EXCERPT:
○ ○ ○
Skip to content

Old: Theano Attention Parameters

Albert Zeyer edited this page Aug 12, 2021 · 1 revision

This is for the Theano backend. The settings are not compatible with the TensorFlow backend. The settings are meant for the rec-layer.

Mandatory parameters

  • base: The layer that attention mechanism uses as its base. If you don't specify this parameter, encoder is taken as the base.
  • recurrent_transform: If this parameter is set to "attention_list", then attention is enabled for the layer.

Additional parameters

  • attention_template
    Size of the template vector for attention.
    Default: 128

  • attention_distance
    Different types of possible distance functions to create the energy vector from previous state of the decoder and the final state of the encoder.
○ ○ ○
WHAT TO DO:
• 1. According to the page on Theano attention parameters, what is the default value of attention_template?
• 2. Explain what the distance functions under attention_distance serve to create, and from which two states, as described in the page on Theano attention parameters. Use one or two sentences.
○ ○ ○
Predictions of a model fitted to DFT for possibly hypothetical materials (not simulated directly).

[ML-r2SCAN meta-GGA] Ca3Ge6Se10O5 (Pbam), (010) surface: IP = 5.91 eV
[ML-r²SCAN+rVV10] hexagonal Ba12Pd5Ag (P6222, #180): ΔEf = -0.35 eV per atom
[ML-r²SCAN+rVV10 with HSE06 band edges] Sc(0001) on Bi2O3(010) (bismite structure): electron Schottky barrier = 1.03 eV
[ML-r2SCAN meta-GGA] BMo2Rh2W8 (Fd-3m): bulk modulus B0 = 317 GPa
[ML-r²SCAN+U] tetragonal CuGeBO4 (I-4, #82): predicted bandgap energy = 1.25 eV
[ML-r2SCAN meta-GGA] Re3Ta gate electrode on amorphous HfSiO4, interfacial oxygen 2 nm⁻² (remark: a learned potential made the glass): work of separation with slabs frozen at the interface geometry = 1.80 J/m^2
[ML-r²SCAN with HSE06 band edges] Zn2P2O7 (C2/m), Al on Zn's site (remark: further charges may be stable): (+/0) charge transition level above the VBM = 5.51 eV
[ML-r2SCAN meta-GGA] hexagonal SrPd6As4 (P-6m2, #187): shear modulus G = 28.8 GPa
[ML-PBEsol + spin-orbit coupling] tetragonal SrZnBi2 (I4/mmm, #139): room-temperature resistivity = 42.2 μΩ cm
[ML-DD-RSH-CAM] cubic ScPdBi (F-43m, #216), Pb_{Bi} (remark: further charges may be stable): (+/0) charge transition level above the VBM = 0.01 eV
[ML-r2SCAN meta-GGA] MnIr2 (P63/mmc), (10-11) surface: E_surf = 2.50 J/m^2
[ML-HSE06 hybrid DFT] orthorhombic Ca2PdO4 (Pbam, #55), Li_{Ca} (remark: further charges may be stable): (0/−) charge transition level above the VBM = 0.39 eV
[ML-HSE06 hybrid DFT] La2SiO4(CO3) (P-1): ion-clamped dielectric constant = 3.30
[ML-r²SCAN+rVV10 with HSE06 band edges] Fd-3m MgSc2S4(100) on P-3m1 CaMg2N2(10-11), fit 2: valence band lineup (film measured from the substrate) = -1.51 eV
[ML-r²SCAN with HSE06's shift] amorphous tin-germanium-tellurium (7 at.% Sn, 24 at.% Ge and 69 at.% Te) (remark: a learned potential made the glass; this method failed a lab check): predicted Tauc-plot optical bandgap = 0.39 eV
[ML-r²SCAN+rVV10] tetragonal TmAgS2 (P-421m, #113): hole eff. mass = 0.69 m0
[ML-r2SCAN meta-GGA] orthorhombic Sr3SnOSe4 (Immm, #71): ΔEf = -1.87 eV per atom
[ML-HSE06+D3] tetragonal Ag2MgSnTe4 (I-4, #82): ΔEf = -0.36 eV per atom
[ML-r²SCAN+rVV10] amorphous Zn40Sn34Fe26 oxide (remark: a learned potential made the glass): elastic modulus (E) = 111 GPa
[ML-HSE06 hybrid DFT] monoclinic Cs3NaAg2P2 (Pm, #6), C_{P} (remark: further charges may be stable): (0/−) charge transition level above the VBM = 1.29 eV
[ML-r2SCAN meta-GGA] amorphous Na22.8Hf15.7Ge6.3O55.3 (remark: a learned potential made the glass): εs = 11.5
[ML-r2SCAN meta-GGA] rhombohedral Ba3SrHf4Bi8O24 (R3, #146), at 300 K: lattice thermal conductivity κl in the absence of isotopic disorder = 1.11 W/m·K
[ML-r2SCAN meta-GGA] orthorhombic KRbHf4O9 (Cmcm, #63): isotropic average of the lattice thermal conductivity tensor at 300 K without isotopic disorder (phonon Boltzmann equation, r2SCAN meta-GGA) = 4.0 W/m·K
[ML-r²SCAN+rVV10 with HSE06 band edges] Cd(0001)/single-layer ZrS3 contact (remark: this method failed a lab check): electron Schottky barrier = 0.03 eV
[ML-DFT (PBEsol)] monoclinic Ba2InTaO6 (P21/c, #14) (remark: without LO-TO splitting): ω_max(Γ) = 805 cm-1
[ML-r²SCAN with HSE06's shift] amorphous germanium-arsenic-antimony-tellurium (19 at.% Ge, 8 at.% As, 11 at.% Sb and 62 at.% Te) (remark: a learned potential made the glass; this method failed a lab check): predicted Tauc-plot optical bandgap = 0.58 eV
[ML-r2SCAN meta-GGA] NbMn gate electrode on amorphous ZrO2 (remark: a learned potential made the glass; this method failed a lab check): EWF = 3.94 eV
[ML-r2SCAN meta-GGA] tetragonal Fe9Si(110) slab (I41/a, #88): WF = 4.08 eV
[ML-r²SCAN with HSE06 band edges] AlGaAs2(110) contacted by V2Ga5 (remark: this method failed a lab check): electron Schottky barrier = 0.91 eV
[ML-r²SCAN+rVV10 with HSE06 band edges] Al(111) on BaO(001) (rock salt structure): electron Schottky barrier = 0.36 eV
[an ML model of a dielectric-dependent hybrid + spin-orbit coupling] β-In0.5Ga1.5O3/β-AlIn0.25Ga0.75O3 on β-In0.5Ga1.5O3(001) (remark: this method failed a lab check): valence band lineup (first layer measured from the second layer) = 0.17 eV
[ML-r²SCAN+rVV10] Sr5Ta2Nb2Cu5O20 (P21): bulk modulus B0 = 144 GPa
| Formula | Theory | Remark | Energy of formation from the elements [eV/atom] |
|---|---|---|---|
| non-crystalline Si-H-Co (34 at.% H and 21 at.% Co, balance Si, 1.761 g/cm3) | ML-r²SCAN+rVV10 | a learned potential made the glass | 0.03 |
| non-crystalline Sb-Ge-Te (38 at.% Ge and 21 at.% Te, balance Sb) | ML-r²SCAN+rVV10 | a learned potential made the glass | 0.12 |
| amorphous Si42Mo40La18 oxide | ML-r²SCAN+rVV10 | a learned potential made the glass | -2.82 |
| amorphous La74Si26 oxide | ML-r²SCAN+rVV10 | a learned potential made the glass | -3.59 |
| amorphous Ta66Ti28Ba6 oxide | ML-r²SCAN+rVV10 | a learned potential made the glass | -3.13 |
| non-crystalline strontium hafnium tantalum oxide (Sr<sub>0.56</sub>Hf<sub>0.39</sub>Ta<sub>0.05</sub>O<sub>1.465</sub>) | ML-r²SCAN+rVV10 | a learned potential made the glass | -3.44 |
| glassy 43.9Nb2O5–40.3TiO2–15.8WO3 (mol%) | ML-r²SCAN+rVV10 | a learned potential made the glass | -2.87 |
| non-crystalline barium aluminum tellurium oxide (Ba<sub>0.5</sub>Al<sub>0.32</sub>Te<sub>0.18</sub>O<sub>1.34</sub>) | ML-r²SCAN+rVV10 | a learned potential made the glass | -2.82 |
| non-crystalline HfAlLaON (18.3 at.% Hf, 14 at.% Al, 11.4 at.% La, 19.7 at.% O and 36.6 at.% N) | ML-r²SCAN+rVV10 | a learned potential made the glass | -2.25 |
| non-crystalline aluminum yttrium hafnium oxide (Al<sub>0.44</sub>Y<sub>0.41</sub>Hf<sub>0.15</sub>O<sub>1.575</sub>) | ML-r²SCAN+rVV10 | a learned potential made the glass | -3.59 |
| non-crystalline AlSiON (20.1 at.% Al, 19.3 at.% Si, 44.2 at.% O and 16.4 at.% N) | ML-r²SCAN+rVV10 | a learned potential made the glass | -2.50 |
| amorphous La44Ni56 | ML-r²SCAN | a learned potential made the glass | -0.26 |
| non-crystalline W-O-Hf (24 at.% O and 16 at.% Hf, balance W) | ML-r²SCAN | a learned potential made the glass | -0.46 |
| non-crystalline As-Fe-Ge-S (28 at.% Fe, 27 at.% Ge and 16 at.% S, balance As) | ML-r²SCAN+rVV10 | a learned potential made the glass | -0.05 |
| amorphous Sb23Ge9In68 | ML-r²SCAN+rVV10 | a learned potential made the glass | 0.05 |
| non-crystalline silicon germanium phosphorus oxide (Si<sub>0.58</sub>Ge<sub>0.3</sub>P<sub>0.12</sub>O<sub>2.06</sub>) | ML-r²SCAN+rVV10 | a learned potential made the glass | -2.50 |
| amorphous Zn54In30Si16 oxide | ML-r²SCAN+rVV10 | a learned potential made the glass | -1.91 |
| non-crystalline SiYMgON (36.8 at.% Si, 2.5 at.% Y, 1.6 at.% Mg, 19.5 at.% O and 39.6 at.% N) | ML-r²SCAN+rVV10 | a learned potential made the glass | -1.68 |
| amorphous Ru50Y20B30 | ML-r²SCAN | a learned potential made the glass | -0.27 |
| amorphous As75Na10S15 | ML-r²SCAN+rVV10 | a learned potential made the glass | -0.05 |
| a-La-Ge-As (33 at.% Ge and 5 at.% As, balance La) | ML-r²SCAN+rVV10 | a learned potential made the glass | -0.69 |
| non-crystalline aluminum titanium silicon oxide (Al<sub>0.68</sub>Ti<sub>0.17</sub>Si<sub>0.15</sub>O<sub>1.66</sub>) | ML-r²SCAN+rVV10 | a learned potential made the glass | -3.19 |
| amorphous Ba56Zr28In16 oxide | ML-r²SCAN+rVV10 | a learned potential made the glass | -3.08 |
| non-crystalline Al-Si-Ti-O (cation ratio Al:Si:Ti = 88:9:3) | ML-r²SCAN+rVV10 | a learned potential made the glass | -3.19 |
| amorphous Sn51Ti40Zn9 oxide | ML-r²SCAN+rVV10 | a learned potential made the glass | -2.39 |
| amorphous Ta59Ti21Nb13La7 oxide | ML-r²SCAN+rVV10 | a learned potential made the glass | -3.11 |
| a-Ni-B-W-Ta (21 at.% B, 10 at.% W and 4 at.% Ta, balance Ni) | ML-r²SCAN | a learned potential made the glass | -0.08 |
| glassy 63TiO2–19.9Al2O3–17.1Ta2O5 (mol%) | ML-r²SCAN+rVV10 | a learned potential made the glass | -3.19 |
| non-crystalline indium yttrium gallium silicon oxide (In<sub>0.66</sub>Y<sub>0.19</sub>Ga<sub>0.1</sub>Si<sub>0.05</sub>O<sub>1.525</sub>) | ML-r²SCAN+rVV10 | a learned potential made the glass | -2.26 |
| a-Fe-Zr-Co (10 at.% Zr and 6 at.% Co, balance Fe) | ML-r²SCAN | a learned potential made the glass | 0.08 |
| non-crystalline strontium magnesium sodium silicon oxide (Sr<sub>0.36</sub>Mg<sub>0.24</sub>Na<sub>0.2</sub>Si<sub>0.2</sub>O<sub>1.1</sub>) | ML-r²SCAN+rVV10 | a learned potential made the glass | -2.94 |
| non-crystalline HfPbAlON (33.5 at.% Hf, 5.9 at.% Pb, 2.5 at.% Al, 20.9 at.% O and 37.2 at.% N) | ML-r²SCAN+rVV10 | a learned potential made the glass | -2.23 |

Output of a DFT surrogate for possibly hypothetical materials (not first-principles results)

formula	space group	method	static dielectric constant
Y3BeCrO7	P63	ML-r²SCAN and HSE06	15
Sr4SnO6	R-3c	ML-r²SCAN and r²SCAN+rVV10	14
CuTcPbO3	P21/m	ML-r²SCAN+U and HSE06	22
OBiP2S6	Cmce	ML-r²SCAN and r²SCAN+rVV10	17
AgLuGeSe4	I-4	ML-r²SCANh	11
Ca2Te3O8	P-1	ML-DFT-r2SCAN	13
RbGaTe2	I-42d	ML-r²SCANh	9
Sr6Fe2Cu5S2O11	Pc	ML-DFT-r2SCAN	18
MgCoGe2O6	C2/c	ML-r²SCAN+U and HSE06	8
Ca2GaMoO6	P-31m	ML-r²SCAN+U and HSE06	30
BiSc2O2(GaO4)	Pnma	ML-DFT-r2SCAN	22
Sc3V2Ag16S14F7	C2	ML-r²SCAN and PBEsol+U	16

Predictions of a model fitted to DFT for materials that may not exist

We ran ML-r2SCAN+rVV10 on tetragonal HfSe2Pd (space group #113) and found that its transverse sound speed is 1.68 km/s.
When monoclinic K5CaCu5O6 (space group #12) is calculated with ML-r2SCAN+U, the transverse sound speed is 2.13 km/s.
When Na2V9P3O22 (space group P2/c) is calculated with ML-r2SCAN+U, the transverse sound speed is 3.66 km/s.
When Y2Al3Fe3B8O24 (space group R32) is calculated with ML-DFT-r2SCAN, the transverse sound speed is 4.56 km/s.
We ran ML-DFT-r2SCAN on tetragonal Ca2PrZn4In10Ni3 (space group #139) and found that its transverse sound speed is 2.22 km/s.
When monoclinic BaNiCuY (space group #8) is calculated with ML-DFT-r2SCAN, the transverse sound speed is 1.58 km/s.
When CdMoTeO6 (space group P-1) is calculated with ML-r2SCAN+U, the transverse sound speed is 2.24 km/s.
When rhombohedral MnAg18Sb3O37F (space group #148) is calculated with ML-DFT-r2SCAN, the transverse sound speed is 2.63 km/s.
We ran ML-r2SCAN+U on orthorhombic RbVOF3 (space group #55) and found that its transverse sound speed is 2.30 km/s.
When triclinic Sr3GaCo10Si3Ge7Rh4 (space group #1) is calculated with ML-DFT-r2SCAN, the transverse sound speed is 3.06 km/s.
We ran ML-DFT-r2SCAN on Zr4As3Te (space group Cmmm) and found that its transverse sound speed is 2.91 km/s.
When Zr8Sc7Si8Ir (space group Cm) is calculated with ML-DFT-r2SCAN, the transverse sound speed is 3.62 km/s.
We ran ML-r2SCAN+U on orthorhombic KTiOF3 (space group #55) and found that its transverse sound speed is 2.76 km/s.
When monoclinic Zr2AgPt4Au (space group #8) is calculated with ML-DFT-r2SCAN, the transverse sound speed is 2.12 km/s.
We ran ML-DFT-r2SCAN on tetragonal WBa4 (space group #87) and found that its transverse sound speed is 1.22 km/s.
We ran ML-DFT-r2SCAN on tetragonal CrNi6Pd (space group #123) and found that its transverse sound speed is 3.12 km/s.
We ran ML-DFT-r2SCAN on polarite (Pd2PbBi) and found that its transverse sound speed is 1.41 km/s.
We ran ML-DFT-r2SCAN on monoclinic Sr2(SO4)F2 (space group #15) and found that its transverse sound speed is 2.55 km/s.
We ran ML-DFT-r2SCAN on rhombohedral SrAl2As2O7 (space group #155) and found that its transverse sound speed is 2.81 km/s.
We ran ML-DFT-r2SCAN on monoclinic ordered Mg0.5Zn1.5ZrPt (space group #11) and found that its transverse sound speed is 2.03 km/s.
We ran ML-DFT-r2SCAN on GdSi2Ga5 (space group Immm) and found that its transverse sound speed is 2.07 km/s.
When monoclinic Dy4Mn4B7O (space group #12) is calculated with ML-DFT-r2SCAN, the transverse sound speed is 3.55 km/s.
We ran ML-DFT-r2SCAN on trigonal calcium plumbate (space group #156) and found that its transverse sound speed is 2.51 km/s.
When rhombohedral TbHfN2 (space group #166) is calculated with ML-DFT-r2SCAN, the transverse sound speed is 3.71 km/s.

zinc orthotitanate (Zn2TiO4) in No. 139, (110) facet, from the bulk band edges | ML-r2SCAN | ionization potential (IP) 6.33 eV
KAgTeS3 in P21/c, (100) surface, from the bulk band edges | ML-HSE06 | ionization potential (IP) 5.60 eV
(100)-oriented ordered Hf0.5Zr0.5SnO4 surface in No. 126, from the bulk band edges | ML-r2SCAN | ionization potential (IP) 8.06 eV
(110)-oriented Ba2WO5 surface in No. 5, from the bulk band edges | ML-r2SCAN | ionization potential (IP) 4.74 eV
(021)-oriented AgZnInTe3 surface in No. 20, from the bulk band edges | ML-HSE06 | ionization potential (IP) 5.47 eV
AgCaMn2(HPO4)2(PO4) in No. 15, (010) facet, from the bulk band edges | ML-r2SCAN+U | ionization potential (IP) 5.88 eV
(001)-oriented Li2RuCl6 surface in No. 12, from the bulk band edges | ML-r2SCAN+rVV10 | ionization potential (IP) 6.82 eV
WO3 in P6/mmm, (10-10) surface, from the bulk band edges | ML-HSE06 | ionization potential (IP) 9.11 eV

Surrogate-model predictions for possibly hypothetical materials.

With ML-r2SCAN with HSE06 band edges, we obtain for a S-for-O substitution (SO) in Y₃ScO₆ (space group R3̄) (under the most favorable growth conditions for the defect) (remark: further charges may be stable) a ΔH_f (E_F = E_VBM + E_g/2) of 1.7 eV.
With ML-r2SCAN, we obtain for Ga₆SiAs₄Te₅ (space group Imm2) a bulk modulus of 46 GPa.
With ML-r2SCAN on a learned potential's paths, we obtain for V_Ra migration in Ra₃SrTi₄O₁₂ (space group I4mm) (ion charge: 2, path: the easiest) an activation energy for migration of 4.3 eV.
Calculations on Ba2PN3 (space group P-1) with ML-r2SCANh yield a static dielectric constant κ of 20.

Values estimated by a neural network for possibly hypothetical materials:

With ML-r²SCAN, we obtain for Ag15GaZr7Sr (112) (I422) a surface energy of 1.3 J/m².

# Neural-network predictions for materials that may not exist (not calculations)

ML-r2SCAN gives SrAg2SnS4 (I222) a hole effective mass m<sub>p</sub>* of 0.4 m₀.
ML-r2SCAN gives Be2PN3 (P1) a hole effective mass m<sub>p</sub>* of 1.3 m₀.
ML-r²SCAN+rVV10 gives C<sub>5</sub>H<sub>6</sub>OS<sub>2</sub> (P2<sub>1</sub>/c) a hole effective mass m<sub>p</sub>* of 6 m₀.
ML-r2SCAN predicts that RbLuSb2O7 (Ima2) has a hole effective mass m<sub>p</sub>* of 3.1 m₀.
ML-r2SCAN predicts that AgBi<sub>2</sub>CuO<sub>2</sub>Se<sub>2</sub> (P-4m2) has a hole effective mass m<sub>p</sub>* of 0.9 m₀.
ML-r2SCAN predicts that AuLaSnS<sub>3</sub> (Pnma) has a hole effective mass m<sub>p</sub>* of 0.6 m₀.
ML-r2SCAN predicts that Ba<sub>16</sub>TiCr<sub>7</sub>Pt<sub>8</sub>O<sub>48</sub> (P-1) has a hole effective mass m<sub>p</sub>* of 7 m₀.
ML-r²SCAN+rVV10 gives C<sub>10</sub>H<sub>13</sub>ClN<sub>3</sub>O<sub>3</sub>P (P-1) a hole effective mass m<sub>p</sub>* of 12 m₀.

Q: What does ML-r2SCAN+U give for K5Ac3F14 in No. 1?
A: The rigidity modulus is 19.3 GPa.

Task: estimate the ML-DFT-r2SCAN result for AlOCl in No. 29 (at T = 300 K).
Answer: lattice thermal conductivity κ_pure of isotopically pure material 5.4 W m⁻¹ K⁻¹

Task: estimate the ML-DFT-r2SCAN result for VSi2/GaAs(110).
Answer: interface energy 1.65 J m-2

Q: What does ML-r2SCAN+rVV10 give for Ca4OsIn8Sn3As16 in No. 119?
A: The bulk modulus B0 is 51.1 GPa.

Estimates, from a fitted model

Here, tetragonal CsK2SnF7 (P4/mbm) has an ML-estimated a lattice parameter of 8.9 angstroms.
Here, hexagonal Ir0.19Os0.81 (P6_3/mmc) has an ML-estimated a lattice parameter of 2.94 angstroms.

Values estimated by a neural network for real and hypothetical materials (not first-principles results):

[ML-r²SCAN+U] trigonal SrMnSO6 (P312): predicted change in the smallest direct energy gap per unit volumetric strain = -3.31 eV
[ML-r²SCAN+rVV10] orthorhombic SiSnPt4Se12 (Amm2): predicted change in the smallest direct energy gap per unit volumetric strain = 2.09 eV
[ML-r²SCAN+U] monoclinic CaMgTi3O8 (C2/m): predicted change in the smallest direct energy gap per unit volumetric strain = -0.80 eV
Learned estimates of DFT results for materials that may not exist

Task: estimate the ML-HSE06 with spin–orbit coupling result for AlP0.3125Sb0.6875/In0.5Al0.5As on InP(001) (remark: this method failed a lab check).
Answer: valence-band offset (AlP₀.₃₁₂₅Sb₀.₆₈₇₅ minus In₀.₅Al₀.₅As) 0.41 eV

Q: What does ML-r2SCAN+rVV10 give for Ac₂SnCl₂ (space group #164)?
A: The predicted energy band gap is 0.62 eV.

Task: estimate the ML-r2SCAN+rVV10 result for AlNbO₄(110) (C2/m) covered by InTaO₄(111̄) (P2/c) (remark: this method failed a lab check).
Answer: interfacial work of separation 1.59 J m⁻²

Q: What does ML-r2SCAN+rVV10 give for a neutral Pt vacancy in NiPt2SnBi2 (space group P-3m1) (Pt-rich)?
A: The energy of formation is 0.66 eV.

Task: estimate the ML-r2SCAN with HSE06 band edges result for O on Cs's site in Cs3OF (space group P21/m) (in the growth that favours it most) (remark: further charges may be stable).
Answer: defect formation enthalpy with the Fermi energy at midgap 1.48 eV

Task: estimate the ML-r2SCAN result for Te₀.₃₉Se₀.₂₉Ga₀.₁₈Ta₀.₁₄ glass (remark: a learned potential made the glass).
Answer: total dielectric constant (electronic + ionic) 17.9

Q: What does ML-r2SCAN give for a (201)-oriented DyMgB₄ surface (space group #65)?
A: The work function Φ is 3.67 eV.

Q: What does ML-r2SCAN give for a (112̄0)-oriented Hf₂TiO₃ surface (space group #189)?
A: The meta-GGA (r2SCAN) adsorption energy for *O is -3.02 eV.

Q: What does ML-r2SCAN give for Ti in dilute solid solution in Cr (space group #213)?
A: The impurity solution energy relative to its pure element is 0.30 eV.

Q: What does ML-r2SCAN+rVV10 give for Co₂FeGa(110) (Fm3̄m) covered by HfH₂(101) (I4/mmm) (remark: this method failed a lab check)?
A: The interfacial work of separation is 3.08 J m⁻².

Task: estimate the ML-r2SCAN result for a (100)-oriented Li₃Ca₂Y₄Ni₂Sn₁₇ surface (space group #111).
Answer: work function Φ 3.92 eV

Task: estimate the ML-r2SCAN result for amorphous SiO2/HfO2 with an oxide layer of 75% Be and 25% Ge (remark: a learned potential made the glass; this method failed a lab check; the HfO2 is largely crystalline).
Answer: threshold voltage shift 0.133 V

Q: What does ML-r2SCAN give for a dilute S solute in Mo (space group Im-3m)?
A: The impurity solution energy relative to its pure element is 1.24 eV.

Task: estimate the ML-r2SCAN result for PdPtBe₄ (space group #31).
Answer: predicted energy band gap 0.00 eV

Q: What does ML-r2SCAN give for Sr2CaP2 (space group Pnma) (at 300 K)?
A: The lattice contribution to thermal conductivity in the isotopically pure limit is 1.42 W m-1 K-1.

Q: What does ML-r2SCAN+rVV10 give for Ca₂P₂Sb (space group #12)?
A: The formation enthalpy is -0.98 eV atom⁻¹.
○ ○ ○
ANSWERS BELOW:
• 1. 128

• 2. The distance functions serve to create the energy vector. It is created from the previous state of the decoder and the final state of the encoder.